Convolutional Neural Network (CNN)
Architecture using convolution, activation and pooling layers to extract hierarchical features, especially from images.
Graph Neural Network (GNN)
Model that propagates and aggregates information over graph structures to learn node, edge or graph embeddings.
Attention Mechanism
Neural component that weighs the importance of different inputs, enabling models to focus on relevant parts.
Transformer
Encoder-decoder architecture built on self-attention layers, enabling parallel sequence processing and long-range context.
Positional Encoding
Numerical encoding added to transformer inputs to inject information about token positions.
Tokenizer
Module that splits text into tokens, maps tokens to IDs, handles padding/truncation for transformer inputs.
Word2Vec
Technique that learns fixed, non-contextual word embeddings via Skip-Gram or CBOW objectives.
Skip-Gram Model
Word2Vec variant predicting surrounding words given a central word, learning embeddings from co-occurrence.
Masked Language Modeling (MLM)
Pre-training task (e.g., BERT) where random tokens are masked and the model predicts the original words.
Autoencoder (AE)
Neural network trained to reconstruct its input; encodes data to a latent space then decodes back.
Variational Autoencoder (VAE)
Probabilistic AE that learns a latent distribution, enabling generative sampling and regularised representations.
Denoising Autoencoder (DAE)
AE trained to reconstruct clean data from corrupted inputs, learning robust features.
Contrastive Learning
Self-supervised approach that pulls similar (positive) pairs together and pushes dissimilar (negative) pairs apart in embedding space.
Anomaly Detection
Process of identifying data instances that deviate significantly from normal patterns.
One-Class SVM
SVM variant that learns the boundary of normal data and flags points outside as anomalies.
K-Means
Partitional clustering algorithm assigning data to K clusters by minimizing within-cluster variance.
DBSCAN
Density-based clustering algorithm that groups dense regions and labels sparse points as noise/outliers.
Local Outlier Factor (LOF)
Algorithm identifying local density anomalies by comparing a point’s density to that of its neighbors.

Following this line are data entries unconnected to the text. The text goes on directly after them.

DFT results

r2SCAN+rVV10 predicts that orthorhombic Hf2Pb3S7 (#36) has a compression modulus of 61 GPa.
r2SCAN+rVV10 predicts that monoclinic PtBaH3 (#15) has a formation energy per atom of -0.65 eV per atom.
DFT-r2SCAN predicts that orthorhombic Sn3Mn8Ca4Na4Sb5 (#25) has a shear elastic modulus of 26 GPa and a modulus of elasticity of 65 GPa.
r2SCAN+rVV10 predicts that a (331)-oriented surface of cubic Al4Sb3As (#215) (remark: may be polar) has a surface energy σ of 0.96 J/m^2.
r2SCAN+rVV10 gives the (321) surface of Ti5SnTe2 (I4/mcm) a surface energy σ of 1.16 J/m^2.
DFT-HSE06 predicts that Ca6CeO8 (Fm-3m) has a theoretical minimum vertical gap between the valence and conduction bands of 4.83 eV, a theoretical Eg (with SOC) of 4.66 eV, a theoretical density of 3.72 g/cm^3 and a formation energy ΔEcp relative to the most competing phases of 66 meV atom⁻¹.
r2SCAN+rVV10 gives tetragonal Hf3MgS6 (#141) an ωp,mid/ωp,max (principal values) of 1, a flat-surface solar absorptance of 71 %, a visible light transmittance of a film 10 nm thick of 87 %, a plasmonic figure of merit −ε′/ε″ at 633 nm of 0.00, a reflectivity R(λ = 633 nm) of 10 % and a 633 nm reflectivity contrast between light polarizations of 5 points.
r2SCAN+rVV10 gives rhombohedral AgSbS2 (#148) a shear elastic modulus of 16 GPa and a modulus of elasticity of 41 GPa.
r2SCAN+U gives hexagonal RhGa2Cu3O6 (#193) an atomic volume of 11.2 Å3/atom.
r2SCAN+rVV10 predicts that cubic In3TlP4 (#215) has a formation energy per atom of -0.22 eV per atom.
phonons at Γ and the response to a field (r2SCAN) gives orthorhombic Cu3TlS2 (#60) a total (electronic + ionic) dielectric constant passed to AMSET of 23.1 and a ħω_po of 8 meV.
Experimentally, LuBO3 (phase not stated) has a density of 6.9 g/cm³. PBE0 gives hexagonal LuBO3 (#176) a theoretical minimum vertical gap between the valence and conduction bands of 5.45 eV, a theoretical density of 5.50 g/cm^3 and a formation energy ΔEcp relative to the most competing phases of 144 meV atom⁻¹.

Simulation summary

InGaZnO4 (amorphous), Ga atom (neighbours O at 1.85, 1.85 and 1.87 Å; H at 1.61 Å; nearest metal Zn at 2.93 Å; 1.61 Å from the defect) at an O vacancy holding one H (charge -1; as H on metal; the missing O was bonded to 1 Ga and 2 Zn; nearest metals Ga at 1.7 Å, Zn at 1.9 Å, Zn at 2.1 Å, Ga at 3.2 Å and Ga at 3.6 Å) by HSE06 ΔSCF on r2SCAN geometries (remark: not checked against measurements; a learned potential made the glass; it may ionize in a larger cell; metals trap two of the electrons, and in HSE06 such forms are almost never as stable as charge +1; without the cell's charged background, about 0.2 eV higher per unit of positive charge) => Ga 2p core-level shift (CLS) from the mean Ga binding energy in the pristine film -0.01 eV
a-SiO2 with 4.1 surface OH sites per nm², band of the antisymmetric N-C stretch of CH3 bonded to N (mixed with the rock of CH3 bonded to N; one mode per cell) at the reacting site after the step O-H* + O-Hf(C5H5)(NMe2)2* → (O)2Hf(C5H5)(NMe2)* + HNMe2 (earlier: HfCp(NMe2)3 binds at O-H and loses NMe2 as HNMe2), 1.5 nm² surface cell by r2SCAN+rVV10 (remark: such values missed their lab check in r2SCAN+rVV10; one small patch, and a learned potential made the glass; the product may have lower forms) => harmonic normal-mode frequency 1138 cm-1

Calculated properties

| formula | case | functional | remark | ΔBE(In 3d) relative to the In mean in the defect-free film [eV] |
|---|---|---|---|---|
| reduced-density amorphous InGaZnO₄ (ρ = 5.24 g cm⁻³) | In atom (neighbours O at 2.04, 2.04, 2.05 and 2.10 Å; nearest metal Ga at 3.04 Å), defect-free, melt-quenched sample 8 | LAK ΔSCF on r²SCAN geometries | not checked against measurements; a learned potential made the glass | 0.00 |
| amorphous In-Ga-Zn oxide (In:Ga:Zn = 5:1:6) | In atom (with a share of the trapped electrons; neighbours O at 2.20, 2.23 and 2.25 Å; nearest metal Zn at 2.72 Å; 1.54 Å from the defect) at an O vacancy (charge 0; the missing O was bonded to 3 In and 1 Zn; nearest metals In at 1.5 Å, Zn at 1.8 Å, In at 2.3 Å, In at 2.9 Å and Zn at 3.3 Å) | HSE06 ΔSCF on r²SCAN geometries | not checked against measurements; a learned potential made the glass | -0.06 |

DFT results

With HSE06+D3, we obtain for TeCl3 (Cm) a theoretical band gap of 3.6 eV. With HSE, we obtain for Li3H2F (P-3m1) a theoretical band gap of 5.5 eV. Calculations on In2Ni3W (P4/mmm) (at the lattice parameters of WNi3Mg2) with TPSS yield a theoretical band gap of 0.0 eV. With B3LYP, we obtain for Ge3SeTe2 (C2/c) a theoretical band gap of 0.9 eV. With QSGW, we obtain for GaIn2F5 (I4mm) (uniaxial strain ∥ [110]: +2%) a theoretical band gap of 5.6 eV. Calculations on LaInGaAl2 (Cmcm) with rev-vdW-DF2 yield a theoretical band gap of 0.0 eV. Calculations on B3PAsSb (P3m1) (P = 8 GPa) with HSE yield a theoretical band gap of 1.0 eV. Calculations on AlIn2P2As (I-4m2) (biaxial ε∥ = -1.6%, (001) plane) with HSE yield a theoretical band gap of 1.8 eV.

Principal Component Analysis (PCA)
Linear dimensionality-reduction method projecting data onto orthogonal components with maximum variance.
t-SNE
Non-linear dimensionality-reduction technique that preserves local similarities for visualising high-dimensional data.
Reconstruction Error
Difference between original input and autoencoder output; high error often signals anomalies.
Latent Space
Compressed representation learned by an encoder, capturing salient features of input data.
Self-Attention
Attention applied within a single sequence, letting tokens weigh relevance of other tokens in the same sequence.
Cross-Attention
Attention where queries come from the decoder and keys/values from the encoder, enabling encoder-decoder interaction.
Causal Masking
Mask used in transformer decoders to prevent a position from attending to future tokens.
Tokenizer Vocabulary
Set of all tokens a tokenizer recognizes; size dictates embedding matrix dimensions.
Perplexity (t-SNE)
Parameter controlling balance between local and global structure when embedding data with t-SNE.